Only four out of 10 European companies invested in improving their energy efficiency in 2021, before the outbreak of war in Ukraine, reveals a study published Tuesday by the European Investment Bank (EIB).
Money spent by Old World companies on reducing their energy consumption accounted for only 10% of their total investments last year, the Luxembourg-based bank said in the 2022 edition of its annual Investment Survey.
Conducted among 13,000 companies, the study highlights that in Finland (54%) or Austria (51%), more than one company out of two has invested in 2021 to consume less energy.
Conversely, less than one in four companies have done so in Lithuania (20%) or France (24%).
Reducing energy consumption has become a key issue for households and businesses alike since the launch of the Russian military offensive in Ukraine in late February.
The war has not only jeopardized Europe’s energy supply but has also caused electricity and gas prices to soar, making bills even more expensive.
The French government has set a goal of reducing the country’s energy consumption by 10% by 2024.
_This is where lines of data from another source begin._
Calculated properties

We ran PET-OMat-S (machine-learned potential) on monoclinic NbCo (space group No. 10) and found that its mean atomic volume is 14.3 Å^3/atom.
We ran r2SCAN+D3(BJ) on monoclinic SnHfTa2S8 (space group No. 10) and found that its mean atomic volume is 21.3 Å^3/atom.
We ran HSEsol on orthorhombic Ta3Pd (space group No. 65) and found that its mean atomic volume is 16.7 Å^3/atom.
When Ba4Pb2BiAsSb2 (space group Pm) is calculated with r2SCAN0, the mean atomic volume is 41.0 Å^3/atom.
When δ1-molybdenum mononitride is calculated with r²SCAN, the mean atomic volume is 10.1 Å^3/atom. In the lab, MoN (P63mc) shows a volume of 10.01 Å³/atom (diffraction).
When rhombohedral HgZn3Se2Te2 (space group No. 160) (+1% [1-100] uniaxial strain) is calculated with r2SCAN+D3(BJ), the mean atomic volume is 26.8 Å^3/atom.
When hexagonal CaAu2Ga3 (space group No. 191) is calculated with PBEsol, the mean atomic volume is 18.8 Å^3/atom.
When cubic CaLaPb6 (space group No. 225) is calculated with LDA, the mean atomic volume is 27.9 Å^3/atom.
We ran r²SCAN on rhombohedral ScTiP2 (space group No. 166) (under 5 GPa pressure) and found that its mean atomic volume is 16.3 Å^3/atom.
When rhombohedral BaAu2Sn (space group No. 166) is calculated with MS-PBEl, the mean atomic volume is 27.9 Å^3/atom.
We ran HSE06 on tetragonal SrRhCoP2 (space group No. 119) and found that its mean atomic volume is 17.1 Å^3/atom.
We ran PBEsol+D3 on tetragonal K5PS (space group No. 123) and found that its mean atomic volume is 30.4 Å^3/atom.
We ran HSE06 on CdHgSeTe (space group R3m) (+3% biaxial strain in the (0001) plane) and found that its mean atomic volume is 33.4 Å^3/atom.
We ran GFN1-xTB (tight binding) on tetragonal GaAl2P3 (space group No. 119) (-1.2% [001] uniaxial strain) and found that its mean atomic volume is 21.7 Å^3/atom.
We ran PET-OMat-S (machine-learned potential) on rhombohedral In6AlAs7 (space group No. 160) and found that its mean atomic volume is 28.7 Å^3/atom.
We ran r²SCAN on monoclinic sodium nickel oxide (space group No. 14) and found that its mean atomic volume is 9.8 Å^3/atom. As measured, NaNiO2 (C2/m) has a volume of 9.98 Å³/atom (diffraction).
We ran r2SCAN+SOC on Zr2InN (space group P63/mmc) (-1.5% biaxial strain in the (0001) plane) and found that its mean atomic volume is 17.2 Å^3/atom.
When SrCuPtSn2 (space group I-4m2) is calculated with PBEsol, the mean atomic volume is 22.8 Å^3/atom.
We ran PBEsol on rhombohedral barium titanate (+0.5% [11-20] uniaxial strain) and found that its mean atomic volume is 12.7 Å^3/atom. When unstrained BaTiO3 (R3m) is measured, the volume is 12.85 Å³/atom (diffraction).
When monoclinic Sr2HfZrO6 (space group No. 8) is calculated with SCAN+rVV10, the mean atomic volume is 15.0 Å^3/atom.
We ran PET-OMat-S (machine-learned potential) on orthorhombic HfWSi (space group No. 46) and found that its mean atomic volume is 16.4 Å^3/atom.
When orthorhombic Ti3Ir (space group No. 63) is calculated with HSE06, the mean atomic volume is 15.5 Å^3/atom. As measured, Ti3Ir (Pm-3n) has a volume of 15.64 Å³/atom (diffraction).
We ran PET-OMat-S (machine-learned potential) on hexagonal Ni4GaAs3 (space group No. 187) and found that its mean atomic volume is 14.3 Å^3/atom.
When trigonal SrCoO6I (space group No. 149) is calculated with MS2, the mean atomic volume is 13.2 Å^3/atom.
When wurtzite magnesium selenide ((11-20) biaxial strain, ε = +1.5%) is calculated with r2SCAN+rVV10, the mean atomic volume is 26.4 Å^3/atom.
We ran r2SCAN+SOC on trigonal Ga2AlN2As (space group No. 156) (under 2 GPa pressure) and found that its mean atomic volume is 14.1 Å^3/atom.
We ran LDA on tetragonal TaRu (space group No. 129) and found that its mean atomic volume is 15.4 Å^3/atom. Experiment gives TaRu (P4/mmm) a volume of 15.79 Å³/atom (diffraction).
When tetragonal Ti2Si (space group No. 140) is calculated with PET-MAD-S 1.6 (machine-learned potential), the mean atomic volume is 15.6 Å^3/atom.
We ran OFR2 on rhombohedral Sc3C (space group No. 166) and found that its mean atomic volume is 19.4 Å^3/atom.
We ran r2SCAN+rVV10 on monoclinic CdSb2S4 (space group No. 12) and found that its mean atomic volume is 24.6 Å^3/atom.
When orthorhombic In3AlSb2As2 (space group No. 25) is calculated with r2SCANh, the mean atomic volume is 29.9 Å^3/atom.
When CdCN2 (space group R-3m) (-1.5% biaxial strain in the (11-20) plane) is calculated with PBEsol, the mean atomic volume is 13.0 Å^3/atom. As measured, unstrained CdCN2 (R-3m) has a volume of 13.10 Å³/atom (diffraction).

In this difficult context, European firms are investing “more and more” in the field of “climate action”, says EIB Chief Economist Debora Revoltella.
Compared to 2020, the percentage of European companies that dedicate a portion of their financial resources to energy efficiency has increased by three points (from 37% to 40%).
The “shock” of the war in Ukraine “should be an additional incentive” to invest in reducing energy consumption.
In any case, European companies are ahead of their American competitors, since only 36% of the latter have spent on increasing their energy efficiency in 2021 (4 points less than in Europe).
In general, the impact of the war in Ukraine on private investment in Europe seems to be limited for the moment.
Just over 6% of companies say they will be financially constrained in 2022, a proportion that is up slightly from recent years but still lower than the 6.78% of companies under constraint in 2017.
The survey was conducted between April and July 2022 among a representative sample of 13,000 companies in the 27 member states of the European Union. A sample of U.S. companies was also surveyed for comparison purposes.